Automation, the need for new skills, an aging workforce, and tightening labor markets are only a few of the human capital challenges organizations face. Add to these a more vocal and empowered workforce, along with a societal call to action, and it becomes apparent there is a need for increased leadership collaboration.
Nevertheless, a new study from professional services firm Deloitte finds that C-suite executives aren’t working together to meet these and other challenges.
Findings from the study are detailed in Deloitte’s 2018 Global Human Capital Trends report, “The Rise of the Social Enterprise,” which also examines the increasing expectations of the individual and the pace at which technology is shaping organizations’ human capital priorities.
“As society grapples with daunting demographic, technological, and social challenges, people want business leaders to fill the gap, but our research shows they have a long way to go,” said Erica Volini, principal at Deloitte Consulting LLP. “This year’s report is a wake-up call for organizations to look beyond their own four walls and reimagine their broader roles in society. Integrating the C-suite to build a more social enterprise will be a differentiator for businesses to attract the right talent, drive customer loyalty, and sustain long-term growth.”
Study Highlights
Leadership. Respondents overwhelmingly point to the need for a symphonic C-suite – a team-based, cross-disciplinary approach to tackling complex issues – with 85 percent calling this trend important or very important. Survey results show companies where C-suite executives regularly collaborate are one-third more likely to be growing 10 percent more than companies whose leadership operates in silos. Despite being necessary to advance the enterprise, 73 percent say their executives do not regularly collaborate.
Corporate citizenship. The study also finds that with more pressure on businesses to be good citizens and engineer solutions to critical social challenges, citizenship must be a core part of an organization’s identity and mission. In fact, 77 percent of survey respondents cite citizenship as important or very important.
“Corporate citizenship is now a CEO-level strategy and critical to a company’s bottom line,” said Josh Bersin, principal at Deloitte Consulting LLP, and founder and editor-in-chief of Bersin. “It’s not about check-the-box CSR initiatives, but integrating citizenship, fairness, inclusion, and purpose as core values across work practices. Customers and employees alike are holding companies to higher standards than ever before and rewarding companies who demonstrate socially-conscious behavior with unwavering loyalty.”
Aging workforce. Internal and external social forces are also driving attention to the aging global workforce. Extended life expectancies raise questions on how long careers will last and how aging workers will impact economies and public policy. Fifteen percent of survey respondents report that their organizational perspective is that older employees are getting in the way of rising talent. Despite the aging global workforce and the competitive advantages older talent offers, 49 percent of respondents indicate their companies have done nothing to help older workers find new careers as they age, and another 15 percent say older workers are viewed as an impediment to rising talent. However, the aging workforce remains an untapped resource of experience and knowledge for social enterprises to use to their advantage.

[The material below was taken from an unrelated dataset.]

* amorphous HfO2 with a surface OH density of 6.7 nm⁻², Hf atom (bonded to 4 Cl, and to 2 O of the surface) of intact adsorbed HfCl4, 0.84 nm⁻² coverage: PBEsol ΔSCF on r²SCAN+rVV10 geometries (remark: not checked against measurements; one small patch, and a learned potential made the glass; less sure for a transition metal in a compound) core-level Hf 4f7/2 binding-energy shift (relative to Hf bonded to 4 Cl in gaseous HfCl4) -2.58 eV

Workplace shifts. As constituencies look to how companies treat their own employees, tackling the alternative workforce takes center stage for socially-conscious organizations. By 2020, 37 percent of organizations expect a growth in contractors, 23 percent in freelancers, and 13 percent in gig workers. Despite this anticipated growth, only 16 percent said they have an established set of policies and practices to manage this variety of worker types. Deloitte points out that it is critical to successfully implement hybrid workforce strategies because they can have a significant impact on an organization’s employment brand and external reputation.
AI and workplace automation. Automation is also a pressing issue. Deloitte research shows that more than four in 10 companies believe automation will have a major impact on jobs, and 61 percent are now actively redesigning jobs around AI and robotics. Additionally, 72 percent of HR and business leaders rate the topic of AI as important or very important.
Skills development. Against this backdrop, companies and individuals realize the traditional career model is becoming defunct. Forty-seven percent of those surveyed consider building new career models and skills very important. More than 54 percent have no programs in place to build the skills of the future, and only 18 percent feel they give employees opportunities to develop themselves. Companies need to work to develop and implement robust solutions to decrease the growing skills gaps, Deloitte notes.
The study also suggests that in addition to investing in employees’ professional development, organizations should rethink how they invest in their employees on a personal level. Forty-three percent of those surveyed say well-being reinforces their organization’s mission, 60 percent say it improves employee retention, and 61 percent say it improves productivity and bottom-line results.
More than 11,000 HR and business leaders responded to the Deloitte study.